Wednesday, May 29, 2013

Consent

I blogged about consent before. That I was becoming more and more convinced that consent was a bit of a myth when it comes to sex. John Zmirak has written on a broader notion of Consenting Adults:
But in fact, things are darker than that. We have another maxim, which crept into Western souls via “worldly philosophers” such as Machiavelli and Hobbes – the principle of the “consenting adult.” Any time someone uses this phrase, he is saying (under his breath) that none of us is the least bit responsible for each other. If folks make stupid choices, that’s not our problem. Even if we are the ones who tempted them to make such a choice – if we have exploited them personally, economically, or sexually – we are still scot-free: “She was a consenting adult;” “That schmuck should have known better,” we tell ourselves, and smirk.

Instead of an ethic that rests on reciprocity, on admitting the unique value of every person because he’s a fellow human, we treasure a heartless, pragmatic ethos that shrugs at suffering and confusion, a Darwinian willingness to pounce on our neighbor’s mistakes. So “consenting adults” work in sweatshops overseas making our iPads, or sweat before cameras enacting our porn, or wake up alone in the bed where we’ve left them when we were finished with our desires. No individual rights were violated, no crime was committed or contract broken – so the modern secular conscience has nothing meaningful to say.
This is so true. We look at the world as an individual. We want to avoid evil but we are mostly willing to use people to get what we want. If we can manipulate them into giving consent then anything goes. That is just not the way God calls us to approach relationships. Loving your neighbor does not just mean not using force to impose your will on them. It means willing their good. Just getting them say Yes allows you to take advantage of people.

It essentially puts a limit on the dignity of people. If they are needy then anything goes. If someone needs a job or needs a boyfriend then they can't say No even if the terms and conditions violate their dignity. Liberals object when unsafe working conditions are involved. Conservatives object when impure sexual relations are involved. Yet only the most extreme examples of this are labeled immoral. A lot of times there is a superficial recognition of the other person's dignity. It just does not go very deep. We take our cues from what others are doing. What are other companies doing? What are other couples doing? The trouble is the worst example becomes the standard and things degrade over time.

We need to grasp that if people use each other and don't love each other they both lose even if they both get what they want. When you reduce human relations to mere transactions and ignore the chance to move your brother or sister forward on the road to sanctity then we all lose. We gain in the world but lose in our soul.
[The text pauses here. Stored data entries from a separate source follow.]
Estimated by a model fitted to DFT

When Pm-3n W(110) on Im-3m Cr(110) is calculated with ML-estimated r²SCAN+rVV10, the ideal work of separation is 4.4 J m⁻².
We ran ML-estimated r²SCAN+rVV10 on Fd-3m SrPd2(111) on Fm-3m ZrO2(111) (remark: this method failed a lab check: work of separation) and found that its ideal work of separation is 1.2 J m⁻².
We ran ML-estimated r²SCAN+rVV10 on a PdGe(111) (Pnma)/Cu3Sn(001) (Pmmn) stack and found that its ideal work of separation is 2.1 J m⁻².
We ran ML-estimated r²SCAN+rVV10 on a Bi(01-12) (R-3m)/CaMoO4(101) (I41/a) stack (remark: this method failed a lab check: work of separation) and found that its ideal work of separation is 0.3 J m⁻².
We ran ML-estimated r²SCAN+rVV10 on an AlGaN2(010) (Pmc21) [wurtzite (10-10)]/GaS(0001) (P63/mmc) stack and found that its ideal work of separation is 0.4 J m⁻².
When an Er(0001) (P63/mmc)/Mo2C(111) (Pbcn) stack is calculated with ML-estimated r²SCAN+rVV10, the ideal work of separation is 3.8 J m⁻².
When Pm-3m BaMoO3(100) on Pnma LaInO3(100) is calculated with ML-estimated r²SCAN+rVV10 (remark: this method failed a lab check: work of separation), the ideal work of separation is 1.7 J m⁻².
We ran ML-estimated r²SCAN+rVV10 on a ZrB2(10-11) (P6/mmm)/HfSi(110) (Pnma) stack and found that its ideal work of separation is 3.1 J m⁻².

I think the notion of consent when it comes to sex has more problems than this because of the nature of sex and the difficulty we have being honest with ourselves and our potential partner in matters of intimacy. Still right out of the box consent is just not good enough. It assumes people have the required knowledge and freedom to say No. Often they don't. When they don't we are morally obligated not to violate their dignity as persons.